Softmax smoothing for SDP
These ideas readily extend to the SDP case by instead working with \(g\circ\lambda\). Because \(g\) defined above is permutation invariant, \((g\circ\lambda)^*=g^*\circ\lambda\); see Lewis (1996). All of the arguments above will then translate to the SDP case, and we’ll end up with the analogous primal problem \[ \minimize{x\succeq0} \quad \ip{c+\epsilon e,x} + \mu\sum_i^n \lambda_i(x)\log(\lambda_i(x)/\ip{e,x}) \quad\st\quad \rho(Ax-b)\le\sigma, \] where \(\ip{x,y}\) is the trace inner product between symmetric matrices \(x\) and \(y\), and \(e\) is the identity matrix.
Some comments:
- The perturbation term (a) is a bit different than what we’re used to seeing. The ``usual’’ approach to smoothing is to add a strictly convex perturbation, e.g., \(\mu/2\norm{\cdot}_2^2\), which results in a smooth dual objective. Interestingly, the dual constraint smoothing explored here gives rise to a perturbation that is homogenous degree 1.

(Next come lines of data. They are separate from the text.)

Computed values

Crystal; Case; Method; Remark; 0 K thermochemical threshold energy [eV]
ion-pair production in the gas phase (e + Rh(NH2)(OAc)2 → Rh(OAc)2⁺ + NH2⁻ + e); -; r²SCAN-D4//ωB97X-D3(BJ); "not checked against measurements; a ground state's spin is unsure"; 9.83
gas-phase dissociative electron attachment e⁻ + Sn(OtBu)4 → Sn(OtBu)3 + OtBu⁻; -; B2GP-PLYP-D3(BJ)//ωB97X-D3(BJ); not checked against measurements; 1.61
gas-phase ion-pair formation e⁻ + Ru(CO)4(NMe3) → Ru(CO)4⁻ + NMe3⁺ + e⁻; -; PBE0-D3(BJ)//ωB97X-D3(BJ); not checked against measurements; 6.65
gas-phase ion-pair formation e⁻ + ZnMe(vinyl) → ZnMe⁺ + C2H3⁻ + e⁻; -; CCSD(T)//ωB97X-D3(BJ); not checked against measurements; 10.17
gas-phase dissociative ionization e⁻ + ZnEt2(PMe3) → ZnEt2 + PMe3⁺ + 2 e⁻; -; ωB97M-V//ωB97X-D3(BJ); not checked against measurements; 8.13
gas-phase dissociative electron attachment e⁻ + TaMeCl2 → TaCl2 + CH3⁻; -; B2GP-PLYP-D3(BJ)//ωB97X-D3(BJ); "not checked against measurements; a ground state's spin is unsure"; 3.07
the gas-phase ion-pair formation e⁻ + SiFClBrI → SiFClI⁺ + Br⁻ + e⁻; -; B2GP-PLYP-D3(BJ)//ωB97X-D3(BJ); not checked against measurements; 8.41
gas-phase DI process e⁻ + Ru(CO)4 → 2e⁻ + Ru(CO)3⁺ + CO; -; PBE0-D3(BJ)//ωB97X-D3(BJ); not checked against measurements; 9.29
the gas-phase ion-pair formation e⁻ + SiH3(iPr-amd) → SiH2(iPr-amd)⁺ + H⁻ + e⁻; iPr-amd: N,N'-diisopropylacetamidinato; r²SCAN-D4//ωB97X-D3(BJ); not checked against measurements; 7.20
the gas-phase dissociative ionization e⁻ + VO2Cl → VO2 + Cl⁺ + 2 e⁻; -; ωB97M-V//ωB97X-D3(BJ); not checked against measurements; 17.10
gas-phase dissociative ionization e⁻ + SnH2(NCMe) → SnH(NCMe) + H⁺ + 2 e⁻; NCMe: acetonitrile; B2GP-PLYP-D3(BJ)//ωB97X-D3(BJ); not checked against measurements; 16.19
ion-pair production in the gas phase (e + FeO(OH) → FeO⁺ + OH⁻ + e); -; B2GP-PLYP-D3(BJ)//ωB97X-D3(BJ); "not checked against measurements; a ground state's spin is unsure"; 10.57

- Suppose that \(x_\mu\) is the solution of the perturbed primal. How does \(\norm{x_0-x_\mu}\) behave as a function of \(\mu\), for the usual strictly-convex smoothing compared to this homogenous smoothing?
- Next step is to define \(g\) in terms of the first \(p<n\) eigenvalues.
Strictly-convex smoothing
Consider the primal-dual pair \[ \begin{aligned} \minimize{x} &\quad f(Ax) + g(x) \\\maximize{y} &\quad {-}f^*(-y) - g^*(A^*y). \end{aligned} \tag{8}\] A standard approach to smoothing is to add a strictly convex regularization function \(h\) to the primal problem. We’ll treat \(g\) and \(h\) together, and use the identity \((g+h)^*=g^*\infc h^*\), which gives the following primal-dual pair: \[ \begin{aligned} \minimize{x} &\quad f(Ax) + g(x) + h(x) \\\maximize{y} &\quad {-}{f^*(-y)} - (g^*\infc h^*)(A^*y). \end{aligned} \tag{9}\] Let’s make the following choices for \(g\) and \(h\) (and give their corresponding conjugates): \[ \begin{aligned} g &= \delta_{\tau\Ball_1}, &\quad& g^* = \delta^*_{\tau\Ball_1} = \tau\norm{\cdot}_\infty, \\h &= \epsilon/2\norm{\cdot}^2, &\quad& h^* = 1/(2\epsilon)\norm{\cdot}^2. \end{aligned} \] Then, \[ \begin{aligned} (g^*\infc h^*) &= \inf_w\{ \tau\norm{w}_\infty+1/(2\epsilon)\norm{\cdot-w}^2\} \\&= \tau\inf_w\{ \norm{w}_\infty+1/(2\tau\epsilon)\norm{\cdot-w}^2\} \\&= \tau\env_{\tau\epsilon}\norm{\cdot}_\infty. \end{aligned} \] This gives the primal-dual pair \[ \begin{aligned} \minimize{x} &\quad \half\norm{Ax-b}^2 + \epsilon/2\norm{x}^2 \quad\st\quad\norm{x}_1\le\tau \\\maximize{y} &\quad \ip{b,y}- \half\norm{y}^2 - \tau\env_{\tau\epsilon}\norm{A\T y}_\infty. \end{aligned} \tag{10}\]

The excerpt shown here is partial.